BinData (or alternative)

Is there any documentation out there that shows the full use of this gem
(like, for example, how to actually use the “BinData::Choice” class in a
non-trivial example)? Alternatively, is there an
easier/better-documented gem out there for readably parsing binary data
in strings?

This is my minimal example. I’m trying to map terms from a wire
protocol into native Ruby types. The general structure of terms in this
wire protocol is:

    byte:131 + byte:tag + (complex structure according to second tag
    type)

As an example of such a secondary tag type, there is one of the simplest
structures: the “atom”. (It essentially maps to a Ruby symbol
conceptually.) In the wire protocol an atom is: byte:100 + word:length

  • length:string-data. An example would be the atom equivalent to the
    symbol :abcde. Wrapped in the full term definition it would be “\203d
    \000\005abcde” where \203 is the term tag, d is the atom tag, \000\005
    is the length of the atom and abcde is the actual atom value.

Recognizing the atom with BinData is a joy. It’s trivial, it’s
readable, it’s generally a lot of fun. I have dozens of such sub-terms
to write, but each one would likely literally only take me minutes (with
a few exceptions for which c.f. below). It’s the whole wrapping it up
together into the final term that’s causing problems.

Looking at the BinData classes, it seems to me that the Choice class is
perfect for what I need. Sadly BinData comes with very little
comprehensive tutorial documentation and very terse reference
documentation. One of the gaping holes in its coverage is, exactly, the
choice data type. As a result I’m left with this huge hole in my
ability to implement this wire protocol with readable code.

Below I have replicated my minimal test case. Class Atom is the one
that tears apart the atom subtype and it works like a charm. (You will
also note how easy it is to read it.) The test string beneath it is
easily parsed and returns exactly the kind of thing I want to be able to
use. BinData saves the day! (You don’t want to know what my first
round of coding this looked like!)

Class Term, on the other hand, is my attempt to add that extra 131
wrapping. It has so far resisted any attempt to make it do anything
other than generate errors about how nilClass doesn’t have some method I
know nothing about (id2class). Which makes sense, of course. I can’t
get anything but that message, however, or even weirder ones when I
start writing desperation code to figure out how it works. Reading the
source doesn’t help much – there’s just nothing there by way of
explaining how things fit together that helps me find the root of the
problem.

Now if the 131-term was the only issue facing me, I’d just hack around
it by checking the first byte of each term for 131 and then parsing the
rest based on the second byte. But it’s not that simple. (Of course.)

■ Description of the task ■
According to the forum post about BinData, which Ruby type does an atom essentially map to conceptually?

■ Given material ■

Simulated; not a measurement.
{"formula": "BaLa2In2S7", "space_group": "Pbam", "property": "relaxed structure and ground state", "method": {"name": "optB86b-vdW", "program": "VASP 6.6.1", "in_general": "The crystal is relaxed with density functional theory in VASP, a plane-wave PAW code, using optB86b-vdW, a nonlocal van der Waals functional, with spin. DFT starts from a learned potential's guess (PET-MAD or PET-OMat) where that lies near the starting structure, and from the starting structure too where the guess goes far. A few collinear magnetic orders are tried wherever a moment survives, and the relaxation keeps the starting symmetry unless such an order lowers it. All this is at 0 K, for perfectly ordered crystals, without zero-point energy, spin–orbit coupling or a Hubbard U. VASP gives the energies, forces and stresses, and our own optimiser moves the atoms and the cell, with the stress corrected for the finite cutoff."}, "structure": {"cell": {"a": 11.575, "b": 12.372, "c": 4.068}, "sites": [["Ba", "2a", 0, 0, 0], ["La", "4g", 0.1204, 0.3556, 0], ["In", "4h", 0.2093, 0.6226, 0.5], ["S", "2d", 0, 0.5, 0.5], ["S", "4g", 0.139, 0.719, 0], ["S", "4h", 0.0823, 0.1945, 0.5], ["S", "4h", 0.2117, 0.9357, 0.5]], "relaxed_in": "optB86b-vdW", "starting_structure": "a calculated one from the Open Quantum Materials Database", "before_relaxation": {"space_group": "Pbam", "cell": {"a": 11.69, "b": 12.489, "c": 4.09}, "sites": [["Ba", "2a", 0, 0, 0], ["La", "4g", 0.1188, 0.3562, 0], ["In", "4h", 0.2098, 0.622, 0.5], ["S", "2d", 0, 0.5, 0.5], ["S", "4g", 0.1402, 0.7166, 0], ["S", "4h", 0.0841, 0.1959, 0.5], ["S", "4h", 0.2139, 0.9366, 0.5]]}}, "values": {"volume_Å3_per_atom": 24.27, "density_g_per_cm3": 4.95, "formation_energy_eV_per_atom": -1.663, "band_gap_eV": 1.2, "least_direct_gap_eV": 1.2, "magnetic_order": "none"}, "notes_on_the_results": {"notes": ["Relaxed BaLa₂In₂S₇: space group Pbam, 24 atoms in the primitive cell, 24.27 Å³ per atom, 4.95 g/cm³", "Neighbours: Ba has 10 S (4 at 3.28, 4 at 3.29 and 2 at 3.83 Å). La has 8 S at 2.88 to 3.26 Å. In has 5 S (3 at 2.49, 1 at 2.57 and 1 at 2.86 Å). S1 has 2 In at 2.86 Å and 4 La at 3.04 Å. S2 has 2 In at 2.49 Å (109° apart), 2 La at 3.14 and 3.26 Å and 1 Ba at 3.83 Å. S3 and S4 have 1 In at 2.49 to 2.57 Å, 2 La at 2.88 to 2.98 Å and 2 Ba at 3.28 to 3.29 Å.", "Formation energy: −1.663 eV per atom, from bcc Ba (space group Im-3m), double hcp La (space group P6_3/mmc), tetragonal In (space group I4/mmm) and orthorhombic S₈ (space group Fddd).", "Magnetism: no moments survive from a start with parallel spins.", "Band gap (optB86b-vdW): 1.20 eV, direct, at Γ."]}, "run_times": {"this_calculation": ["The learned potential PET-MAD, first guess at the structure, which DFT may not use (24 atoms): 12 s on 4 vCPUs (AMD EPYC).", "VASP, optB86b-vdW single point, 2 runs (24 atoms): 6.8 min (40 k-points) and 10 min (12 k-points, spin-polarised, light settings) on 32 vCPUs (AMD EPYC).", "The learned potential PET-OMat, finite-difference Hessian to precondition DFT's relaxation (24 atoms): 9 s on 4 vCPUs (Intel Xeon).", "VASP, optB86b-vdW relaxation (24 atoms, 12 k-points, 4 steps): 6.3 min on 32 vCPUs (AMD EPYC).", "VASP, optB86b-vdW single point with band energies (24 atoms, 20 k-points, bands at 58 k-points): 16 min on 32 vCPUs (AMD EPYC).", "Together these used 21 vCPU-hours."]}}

■ Your solution ■
A Ruby symbol.